All My Favourite People Are Broken
by Brent Jensen
Edwards Press Company
One-part transparent geek, and one-part mysterious sage, author Brent Jensen hooked me with his engaging 2012 coming-of-age debut, No Sleep ‘Til Sudbury. In 2014, the Canadian storyteller took me, along with his countless other drooling disciples, on a cross-country U.S. road trip in the pages of his sophomore offering, Leftover People. And in 2016, Jensen remains at the top of his game – delivering yet another riveting, entertaining and hilarious pager-turner with his newly-released third memoir.
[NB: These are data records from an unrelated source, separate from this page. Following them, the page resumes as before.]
O 2.23 9.144 16.114
B 3.875 2.246 16.195
B 5.4 9.301 16.195
O 0.597 4.831 16.328
Ca 4.637 5.774 16.303
O 2.494 6.717 16.328
O 3.613 1.036 16.693
O 5.662 10.512 16.693
B 0.679 3.593 16.824
B 2.412 7.955 16.824
Ca 1.546 0 16.892
O 4.114 3.404 16.914
O 5.161 8.144 16.914
O 0.577 3.467 18.216
O 2.514 8.081 18.216
B 4.043 3.556 18.353
Ca 1.546 5.774 18.383
B 5.232 7.992 18.353
Ca 4.637 0 18.474
O 0.416 1.083 18.633
O 2.675 10.465 18.633
B 6.09 2.304 18.677
B 3.185 9.243 18.677
O 3.423 4.618 18.793
O 5.852 6.93 18.793
O 4.745 2.532 19.052
O 4.529 9.015 19.052

A (110) slab (24 B, 12 Ca and 48 O atoms), relaxed in PBEsol:
84
Lattice="6.1831 0 0 0 12.3179 0 0 0 25.9852" pbc="T T F"
O 4.928 2.499 7.778
O 0.453 4.163 7.803
O 4.347 8.658 7.778
O 2.639 10.322 7.803
B 0.098 2.904 7.97
B 2.994 9.063 7.97
Ca 4.633 4.996 8.279
Ca 4.641 11.155 8.279
O 2.638 5.842 8.38
O 0.454 12.001 8.38
O 0.987 2.046 8.609
O 2.105 8.204 8.609
B 4.143 2.265 8.92
B 5.132 8.424 8.92
B 0.827 0.743 9.058
B 2.265 6.902 9.058
O 3.926 0.92 9.213
O 5.349 7.079 9.213
O 3.701 3.288 9.657
O 5.573 9.447 9.657
Ca 1.591 4.23 9.977
Ca 1.5 10.389 9.977
O 1.159 0.53 10.424
O 1.932 6.689 10.424
B 3.783 0.323 10.48
O 5.616 5.155 10.482
B 5.492 6.482 10.48
O 3.659 11.313 10.482
B 0.86 1.341 11.506
O 0.543 2.634 11.496
B 2.232 7.5 11.506
O 2.549 8.793 11.496
O 3.938 1.171 11.571
O 5.336 7.33 11.571
Ca 4.649 3.572 11.919
Ca 4.626 9.731 11.919
O 2.549 4.507 12.197
O 0.543 10.666 12.197
O 0.943 0.702 12.76
O 2.149 6.86 12.76
B 3.852 0.84 12.941
B 5.423 6.999 12.941
B 2.331 5.508 13.044
B 0.76 11.667 13.044
O 5.24 5.647 13.226
O 4.034 11.805 13.226
O 3.634 1.841 13.789
O 5.64 8 13.789
Ca 1.535 2.776 14.066
Ca 1.557 8.935 14.066
O 2.245 5.177 14.414
O 0.847 11.336 14.414
O 5.64 3.714 14.489
B 5.323 5.007 14.48
O 3.635 9.873 14.489
B 3.951 11.166 14.48
O 0.567 1.194 15.503
B 2.4 6.025 15.505
O 2.525 7.352 15.503
B 0.691 12.184 15.505
O 5.024 5.818 15.561
O 4.251 11.977 15.561
Ca 4.592 2.118 16.008
Ca 4.683 8.277 16.008
O 2.482 3.06 16.328
O 0.61 9.219 16.328
O 2.258 5.428 16.772
O 0.834 11.587 16.772
B 5.357 5.605 16.927
B 3.918 11.764 16.927
B 2.04 4.083 17.065
B 1.052 10.242 17.065
O 5.197 4.303 17.376
O 4.078 10.461 17.376
O 3.545 0.506 17.605
O 5.729 6.665 17.605
Ca 1.55 1.352 17.707
Ca 1.542 7.511 17.707
B 6.085 3.444 18.015
B 3.189 9.603 18.015
O 5.73 2.185 18.183
O 1.255 3.849 18.207
O 3.544 8.344 18.183
O 1.837 10.008 18.207

A (210) slab (32 B, 16 Ca and 64 O atoms), relaxed in PBEsol:
112
Lattice="6.1831 0 0 0 14.3834 0 0 0 29.4982" pbc="T T F"
O 1.045 12.518 7.505
O 4.887 1.575 7.824
O 0.887 0.522 7.956
B 0.121 1.645 8.039
B 0.926 13.567 8.274
O 0.587 2.836 8.433
B 4.165 0.931 8.844
O 4.111 13.942 8.779
Ca 4.723 3.669 8.951
Ca 1.768 11.123 9.001
O 2.766 4.64 9.323
O 4.444 7.681 9.598
O 3.826 11.733 9.596
O 1.007 13.259 9.718
O 3.677 1.714 9.838
B 3.059 7.883 9.773
O 2.593 9.132 9.801
B 4.025 13.036 9.805
O 2.236 6.86 10.191
B 2.39 5.475 10.259
Ca 1.659 2.659 10.427
O 5.345 5.667 10.477
B 5.192 7.042 10.613
Ca 4.613 9.949 10.694
O 0.578 10.716 10.985
B 0.818 13.823 10.952
O 5.623 3.441 11.132
O 4.158 13.594 11.108
O 0.583 0.708 11.291
B 5.481 4.711 11.502
O 2.01 4.918 11.511
O 5.649 7.793 11.621
Ca 4.684 1.457 12.007
B 0.804 11.518 12.035
O 0.947 12.897 12.054
Ca 1.512 8.574 12.243
O 4.076 11.58 12.328
B 3.948 12.972 12.335
O 2.626 2.349 12.583
O 5.332 5.199 12.803
B 2.272 5.395 12.779
O 3.644 9.373 12.892
O 2.57 6.646 13.14
B 3.856 10.624 13.324
O 0.96 10.843 13.266
O 3.675 13.722 13.399
B 2.365 3.052 13.671
O 2.174 4.434 13.805
Ca 4.639 7.409 13.824
Ca 1.557 0.056 13.945
O 5.307 3.113 13.928
B 5.439 4.494 14.017
O 0.558 8.203 14.382
O 5.672 0.886 14.547
O 3.955 11.092 14.62
B 0.762 11.297 14.57
B 5.421 2.132 14.928
O 2.228 2.337 14.878
O 0.512 12.543 14.952
O 5.626 5.226 15.117
B 0.744 8.936 15.481
O 0.876 10.316 15.57
Ca 4.626 13.373 15.553
Ca 1.545 6.021 15.674
O 4.009 8.995 15.693
B 3.819 10.377 15.827
O 2.509 14.09 16.099
O 5.224 2.586 16.233
B 2.328 2.805 16.174
O 3.613 6.783 16.359
O 2.539 4.056 16.606
B 3.911 8.034 16.72
O 0.852 8.23 16.695
O 3.558 11.08 16.915
B 2.235 0.457 17.163
O 2.107 1.85 17.17
Ca 4.671 4.855 17.255
O 5.236 0.532 17.445
B 5.379 1.911 17.464
Ca 1.499 11.973 17.491
O 0.534 5.636 17.878
O 4.173 8.511 17.987
B 0.702 8.718 17.996
O 5.6 12.721 18.207
O 0.56 9.988 18.366
O 2.025 14.218 18.39
O 5.605 2.713 18.513
B 5.365 13.99 18.547
Ca 1.57 3.48 18.804
B 0.991 6.387 18.885
O 0.838 7.762 19.021
Ca 4.524 10.77 19.071
B 3.793 7.954 19.239
O 3.947 6.569 19.308
B 2.158 0.393 19.693
O 3.59 4.297 19.698
B 3.124 5.546 19.725
O 2.506 11.715 19.661
O 5.176 0.17 19.78
O 2.357 1.696 19.902
O 1.739 5.748 19.9
O 3.418 8.789 20.175
Ca 4.415 2.306 20.498
Ca 1.46 9.76 20.547
B 2.018 12.498 20.654
O 2.072 13.87 20.719
O 5.596 10.594 21.066
B 5.258 14.246 21.224
B 6.062 11.784 21.459
O 5.296 12.907 21.542
O 1.296 11.854 21.674
O 5.138 0.911 21.994

A (120) slab (40 B, 20 Ca and 80 O atoms), relaxed in PBEsol with the first 54 atoms held:
140
Lattice="6.1831 0 0 0 23.4898 0 0 0 26.1195" pbc="T T F"
B 3.874 1.265 11.027
O 0.555 11.755 11.032
Ca 1.546 22.49 11.066
O 0.93 14.168 11.156
O 3.646 23.462 11.232
B 3.874 14.323 11.271
O 0.555 3.748 11.726
B 0.782 12.887 11.687
O 4.022 13.042 11.802
B 0.782 2.456 11.93
Ca 4.637 4.72 11.892
O 3.646 15.455 11.926
O 4.022 2.27 11.982
O 2.162 18.872 12.029
O 2.537 5.687 12.086
Ca 1.546 16.422 12.12
B 5.401 18.686 12.081
O 2.162 8.1 12.21
B 5.401 8.255 12.325
O 5.628 17.394 12.286
B 2.31 6.819 12.74
O 2.537 21.169 12.78
O 5.253 6.974 12.856
Ca 4.637 22.141 12.946
O 5.628 9.387 12.98
O 5.253 19.691 13.036
B 2.31 19.877 12.984
B 3.874 12.618 13.135
O 0.93 12.804 13.083
O 0.555 23.108 13.14
Ca 1.546 10.354 13.174
O 0.93 2.032 13.264
O 3.646 11.326 13.34
B 3.874 2.187 13.379
B 0.782 0.751 13.794
O 0.555 15.101 13.833
O 4.022 0.906 13.91
O 3.646 3.319 14.034
B 0.782 13.809 14.038
Ca 4.637 16.073 14
O 2.162 6.736 14.137
O 4.022 13.623 14.09
Ca 1.546 4.286 14.228
B 5.401 6.55 14.189
O 2.537 17.04 14.193
O 2.162 19.453 14.318
O 5.628 5.258 14.394
B 5.401 19.608 14.433
B 2.31 18.173 14.848
O 2.537 9.033 14.887
O 5.253 18.328 14.964
B 2.31 7.741 15.092
Ca 4.637 10.005 15.054
O 5.628 20.741 15.088
O 2.827 6.868 7.757
O 0.491 4.713 7.856
O 4.915 3.109 8.005
Ca 4.6 5.611 8.048
O 1.403 8.854 8.014
B 0.094 3.494 8.188
B 0.058 8.968 8.433
B 2.146 7.726 8.458
O 5.604 7.724 8.661
O 5.716 10.144 8.717
O 1.71 13.671 8.944
O 2.601 22.022 8.907
O 0.437 0.326 9.04
O 0.923 2.713 8.981
Ca 1.537 11.129 9.046
O 4.377 20.452 9.041
O 3.527 12.14 9.088
Ca 4.658 22.891 9.103
B 4.13 2.985 9.169
B 2.995 20.801 9.213
B 3.056 13.365 9.254
O 0.297 15.641 9.446
B 0.745 1.472 9.59
O 4.026 1.691 9.692
O 3.598 4.087 9.709
B 0.935 14.548 9.76
O 2.064 7.513 9.895
O 3.791 14.403 9.872
O 2.165 19.961 9.93
Ca 1.532 5.052 10.009
B 5.475 7.325 9.996
Ca 4.633 16.701 10.111
O 5.51 6.013 10.238
O 2.583 17.569 10.158
B 5.128 20.357 10.228
O 2.548 9.778 10.629
B 2.35 18.779 10.627
Ca 4.628 10.818 10.652
O 5.234 19.065 10.74
O 5.611 21.464 10.803
O 5.295 8.344 10.923
B 2.281 8.491 10.856
O 0.997 1.462 10.991
O 5.186 7.544 15.128
O 0.888 0.662 15.196
B 3.902 0.515 15.263
O 0.572 11.031 15.317
O 0.949 13.43 15.379
B 3.833 13.717 15.493
Ca 1.555 21.678 15.468
O 3.636 22.718 15.49
O 0.673 2.993 15.882
B 1.056 12.138 15.892
O 3.6 14.927 15.962
Ca 1.55 15.795 16.009
B 0.708 1.68 16.124
Ca 4.651 3.954 16.11
O 4.119 1.493 16.224
O 4.018 12.535 16.19
O 2.392 18.093 16.248
O 2.585 4.918 16.41
O 2.158 7.315 16.427
B 5.249 17.947 16.36
B 5.438 7.534 16.53
O 5.886 16.854 16.673
B 3.188 11.694 16.906
B 3.127 19.13 16.865
B 2.053 6.021 16.95
Ca 1.526 9.604 17.016
O 2.656 20.355 17.032
O 5.26 6.293 17.139
O 5.746 8.68 17.08
O 1.806 12.043 17.078
Ca 4.646 21.366 17.074
O 3.583 10.473 17.213
O 4.474 18.824 17.175
O 0.467 22.351 17.403
O 0.579 1.282 17.459
B 6.125 0.038 17.687
B 4.037 1.28 17.662
B 6.089 5.511 17.931
O 4.78 0.152 18.106
Ca 1.583 3.395 18.071
O 1.268 5.896 18.114
O 5.692 4.293 18.263
O 3.356 2.137 18.363

A (102) slab (32 B, 16 Ca and 64 O atoms), relaxed in PBEsol with the first 34 atoms held:
112
Lattice="4.2877 0 0 0 23.9085 0 0 0 28.3699" pbc="T T F"
O 1.174 2.408 11.901
O 3.114 14.362 11.901
Ca 3.332 7.576 12.692
Ca 0.956 19.53 12.692
O 3.114 0.79 13.483
O 1.174 12.744 13.483
O 2.796 5.424 13.905
O 0.97 6.88 13.904
O 1.492 17.379 13.905
O 3.318 18.834 13.904
B 1.407 5.63 14.003
B 0.737 11.612 14.021
B 2.881 17.584 14.003
B 3.551 23.566 14.021
Ca 1.188 1.999 14.185
O 0.652 4.469 14.161
O 3.636 11.483 14.209
Ca 3.1 13.953 14.185
O 3.636 16.423 14.161
O 0.652 23.437 14.209
B 3.551 4.34 14.349
B 0.737 16.294 14.349
B 2.881 10.322 14.367
B 1.407 22.276 14.367
O 3.318 9.072 14.466
O 1.492 10.527 14.465
O 0.97 21.026 14.466
O 2.796 22.482 14.465
O 3.114 3.208 14.887
O 1.174 15.162 14.887
Ca 0.956 8.376 15.678
Ca 3.332 20.33 15.678
O 1.174 1.589 16.469
O 3.114 13.544 16.469
O 2.762 3.612 7.497
O 0.625 2.671 7.788
O 3.364 23.228 7.763
B 1.433 3.834 7.868
B 3.541 2.686 8.133
O 0.885 21.806 8.131
B 3.776 22.009 8.056
Ca 1.334 0.36 8.261
O 1.017 5.008 8.323
B 1.632 20.663 8.411
O 3.029 20.865 8.38
O 1.228 19.447 8.766
O 3.102 1.768 9.017
Ca 3.475 18.861 9.687
Ca 0.996 6.456 9.841
O 1.211 23.893 10.515
O 3.112 11.988 10.624
O 2.758 16.455 10.666
O 3.252 6.109 10.819
O 0.618 15.476 10.875
B 1.377 16.664 10.876
O 0.906 17.891 11.015
B 3.531 10.821 11.059
B 0.773 22.77 11.067
Ca 3.144 1.208 11.171
B 2.853 4.868 11.155
O 0.642 10.652 11.228
B 3.526 15.415 11.192
O 1.466 4.728 11.278
B 1.396 9.491 11.328
Ca 1.174 13.084 11.259
O 3.674 22.644 11.269
O 3.612 3.746 11.392
O 0.951 8.233 11.359
O 2.783 9.688 11.437
B 2.914 21.488 11.401
B 0.711 3.581 11.529
O 3.352 20.232 11.466
O 1.529 21.687 11.515
B 3.577 12.371 16.841
O 1.504 6.264 16.933
O 2.759 18.173 16.854
O 0.936 19.628 16.904
B 2.891 6.461 17.042
O 3.337 7.718 17.011
O 0.675 12.206 16.978
B 1.374 18.372 16.969
Ca 3.113 2.868 17.111
O 3.646 5.3 17.142
O 2.822 11.224 17.092
O 0.614 17.217 17.101
B 0.761 0.537 17.178
B 1.435 11.084 17.215
Ca 1.144 14.744 17.199
B 0.756 5.131 17.311
B 3.515 17.091 17.303
O 3.382 21.97 17.355
O 3.67 0.476 17.495
B 2.911 23.197 17.494
O 1.035 9.843 17.551
O 1.176 3.964 17.746
O 1.529 23.406 17.704
O 3.077 15.967 17.855
Ca 3.291 9.496 18.529
Ca 0.812 20.999 18.683
O 1.186 14.184 19.353
O 3.06 20.413 19.604
O 3.271 10.944 20.047
O 1.258 18.995 19.99
B 2.656 19.197 19.959
Ca 2.954 15.592 20.109
B 0.746 13.266 20.236
O 3.403 18.055 20.239
B 0.512 17.852 20.314
B 2.855 12.118 20.502
O 3.662 13.281 20.582
O 0.924 16.632 20.607
O 1.526 12.34 20.873

H 8.701 6.587 15.773
H 9.424 0.89 16.024
Mo -2.435 8.303 16.148
O -2.191 10.244 16.111
H 3.375 8.584 16.222
O 7.76 4.703 16.362
O -3.532 6.609 16.393
N 3.523 9.583 16.357
Mo 5.373 10.219 16.42
Mo -4.042 11.176 16.407
O 10.295 3.74 16.517
H 1.823 5.568 16.482
C 8.748 0.346 16.673
O -5.797 11.142 16.666
C 2.386 10.215 16.801
O 5.996 8.747 16.998
H -0.549 5.866 17.05
H 7.574 2.049 17.188
C 7.722 0.991 17.336
C 1.377 4.962 17.263
O -1.256 7.897 17.265
H -4.914 8.787 17.264
O 3.073 1.162 17.355
N -4.013 9.23 17.446
Mo 9.438 4.806 17.462
C 1.445 9.484 17.545
C 0.039 5.126 17.573
H 1.54 8.406 17.62
H 3.175 3.859 17.664
H 11.55 1.001 17.918
C 2.132 3.999 17.92
N 11.361 0.003 17.995
C 6.872 0.285 18.179
C 0.485 10.155 18.275
C -0.568 4.326 18.553
H 6.102 0.814 18.73
C -4.003 9.633 18.82
H -2.018 10.426 18.757
C 1.539 3.188 18.889
N -1.9 4.514 18.907
H 4.494 8.779 18.912
H -0.162 9.584 18.928
Cl 8.277 3.611 19.046
O -3.52 6.409 19.048
C 0.204 3.346 19.207
H 6.996 8.935 19.189
C 4.312 10.907 19.214
H 2.122 2.423 19.387
C -2.909 10.308 19.357
H 10.834 3.729 19.499
C -5.161 9.486 19.589
C 4.163 9.561 19.583
H 10.46 1.688 19.8
H -0.252 2.73 19.975
C 10.373 0.649 20.096
Cl -0.502 6.85 20.07
Mo -2.65 6.097 20.526
C -3.001 10.902 20.604
C 3.593 9.24 20.803
C -5.242 10.07 20.845
H 4.35 0.186 21
H 3.477 8.198 21.077
C 9.806 0.317 21.312
C -4.172 10.802 21.348
H 6.849 9.956 21.423
Cl 8.335 5.655 21.619
C 3.161 10.238 21.672
Cl -1.837 4.343 21.83
Cl -2.625 7.937 21.881
H 9.469 1.106 21.974
H 2.258 0.012 22.322
H 2.708 9.975 22.619

A slab (C18Cl5H21Mo25N3O72, net moment 1 μB), relaxed in r2SCAN+rVV10 with the first 43 atoms held:
144
Lattice="13 0 0 -6.5 11.2583 0 0 0 30" pbc="T T F"
O -2.151 4.494 6
O -0.95 9.185 7.229
O 8.567 1.091 7.396
Mo -2.117 4.834 7.626
O -1.539 6.527 7.747
O 6.435 5.624 7.984
O 9.152 5.327 8.115
O -0.499 4.087 8.322
O 10.257 3.019 8.43
O 5.813 8.746 8.506
O 2.169 2.164 8.592
O 3.189 4.625 8.637
Mo -1.074 8.255 8.609
O 0.763 7.199 8.722
Mo 8.963 1.84 8.828
O 2.924 8.847 8.979
O 7.749 3.328 9.081
Mo 7.602 5.463 9.164
O -2.623 8.65 9.317
O 4.824 2.537 9.488
Mo 2.947 3.269 9.6
O 0.022 9.267 9.84
O 9.829 0.616 9.915
O -0.38 1.605 9.937
O 7.693 7.056 9.885
Mo 1.635 8.255 9.87
Mo -0.291 3.282 9.985
O -5.095 9.765 10.029
O 7.378 1.193 10.089
Mo 6.277 8.704 10.109
O -2.503 11.09 10.23
Mo 6.331 2.698 10.397
O 1.331 3.843 10.587
O 6.424 4.612 10.554
O -1.199 6.78 10.633
O 5.244 7.024 10.683
O 5.21 9.742 10.908
Mo -3.538 9.984 10.949
O 9.081 5.018 10.977
O -1.529 3.874 11.064
O 2.178 7.141 11.236
O 3.85 4.557 11.278
O 2.118 9.838 11.312
O 2.948 2.043 11.43
Mo 9.051 0.245 11.627
O 9.109 2.44 11.687
Mo 4.895 5.77 11.891
O -2.696 8.589 11.993
O 6.018 2.509 12.072
Mo 9.66 4.04 12.291
Mo -1.515 7.211 12.257
O -4.118 10.88 12.341
O 7.167 8.294 12.397
O 10.335 0.174 12.694
O 0.146 7.721 12.763
O 7.57 0.551 12.85
O -2.15 5.71 12.93
Mo 2.707 1.686 13.122
O 6.138 5.155 13.072
O 3.901 6.654 13.092
O 0.794 1.858 13.184
Mo 1.926 7 13.23
O 4.588 0.794 13.297
O 11.061 3.037 13.554
O 8.566 4.342 13.617
O 3.256 3.104 13.838
O 1.438 5.486 13.785
Mo 6.212 1.196 13.859
Mo 7.202 8.378 14.13
Mo -0.613 2.181 14.364
O -1.824 7.842 14.452
O 2.129 8.043 14.556
O 6.445 2.836 14.655
O -4.313 9.07 14.745
O 5.828 9.318 14.731
O 7.266 6.689 14.835
O 2.547 0.699 14.914
Mo 6.664 4.726 14.907
O 6.334 0.146 15.201
O 11.81 0.713 15.18
O 0.006 3.17 15.581
O 5.196 5.054 15.616
H 8.662 6.617 15.701
H -1.296 10.629 15.709
Mo -2.355 8.214 16.04
O -2.147 10.148 15.988
H 3.121 8.95 16.147
H 9.344 1.296 16.314
O 7.781 4.609 16.328
O -3.519 6.594 16.272
N 3.34 9.921 16.379
Mo -3.996 11.035 16.445
Mo 5.25 10.295 16.527
O -5.726 10.863 16.678
C 8.623 0.709 16.872
O 10.371 3.841 16.88
C 2.226 10.57 16.874
O -1.084 7.762 17.031
H -0.526 4.556 17.2
O -3.747 9.131 17.339
O 5.646 8.919 17.408
C 7.571 1.32 17.537
H 11.46 1.347 17.511
H 7.463 2.395 17.509
H 1.289 8.721 17.466
C 1.22 9.803 17.491
O 3.019 0.843 17.633
H 1.89 4.608 17.552
Mo 9.325 4.955 17.554
H -4.54 8.659 17.642
N 11.359 0.399 17.871
C -0.129 5.05 18.074
C 6.618 0.563 18.211
C 0.196 10.43 18.176
C 1.237 5.095 18.267
H 5.804 1.058 18.726
Cl 7.676 6.688 18.712
H -0.549 9.83 18.685
Cl 5.408 4.008 18.79
N -2.351 5.704 18.809
O 8.419 3.996 18.925
C -0.987 5.694 18.985
C 10.989 0.392 19.202
H 11.013 2.543 19.341
C 1.774 5.78 19.358
H 4.37 9.504 19.369
H 2.849 5.819 19.493
H -2.811 6.275 19.523
C 10.824 1.616 19.873
C 4.247 10.449 19.884
C -0.44 6.384 20.088
Mo 7.194 4.566 20.186
C 0.927 6.417 20.268
H -1.107 6.872 20.791
H 1.344 6.942 21.119
C 10.418 1.637 21.194
C 3.849 10.485 21.208
Cl 5.885 6.047 21.33
Cl 6.909 2.692 21.411
Cl 9.061 5.213 21.525
H 10.274 2.586 21.695
H 3.667 9.554 21.732
C 10.178 0.441 21.867
H 9.853 0.459 22.899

From the get-go, I found the premise for All My Favourite People Are Broken to be intriguing. Two high school buddies from the ’80s (Jensen and his sidekick, Garvey), who both possess a unique passion for music, reunite some 20 years after graduation for a (NON-“Brokeback”-type) getaway weekend in the majestic Canadian mountains – an excursion fueled by excessive alcohol consumption, reckless drug use, and unabashed junk food inhalation. However, their primary objective is actually quite cathartic – personal introspection through whipping out their individual iPods and sharing with each other, their ultimate music playlists. Spoiler alert: both of these guys LOVE Neil Young. So, if you can choke down that little factoid, then – let the inebriated “geekfest” begin!
Only ONE rule would apply to this unsupervised psychoanalytical experiment – there would be NO judgment cast from either party onto the other – no matter how embarrassing or shameful any of their picks proved to be. And trust me, there is plenty-o-shame factor to go around (particularly where Garvey’s list is concerned). Yet, despite the agreed “no judgment” clause, the two longtime pals do spar, frequently. Hence the story zings throughout, offering near-non-stop repartee delivered with all the sophisticated gusto of an all-night frat house kegger.
Simply put, the payoff here meets (and far exceeds) the promise. I was hooked immediately, and I remained reeled-in for the long haul. In fact, Jensen had me laughing out loud so many times that Starbucks staffers were becoming rather “concerned” about that weird dude with the iTablet, snorting and snickering away at the end of the bar.
But in typical Jensen fashion, the payoff doesn’t come solely through his humor, or even by way of this spirited analysis of timeless music and its iconic artists. Jensen’s payoff, once again, is delivered through his unique and compelling stories – about people. And as these two old friends, Jensen and Garvey, unpacked more (and more) stuff – personal perspectives and random life experiences, I was not only entertained, but I also felt an even crisper connection to Jensen. Heck, I even felt like I’d found a new friend in Garvey, despite his admitted fanboy-caliber George Michaels admiration.
In sum, All My Favourite People Are Broken is a read that I recommend highly. Come for the booze, the shrooms and the tunes – but stay for the stories, the Oreos… and the laughs!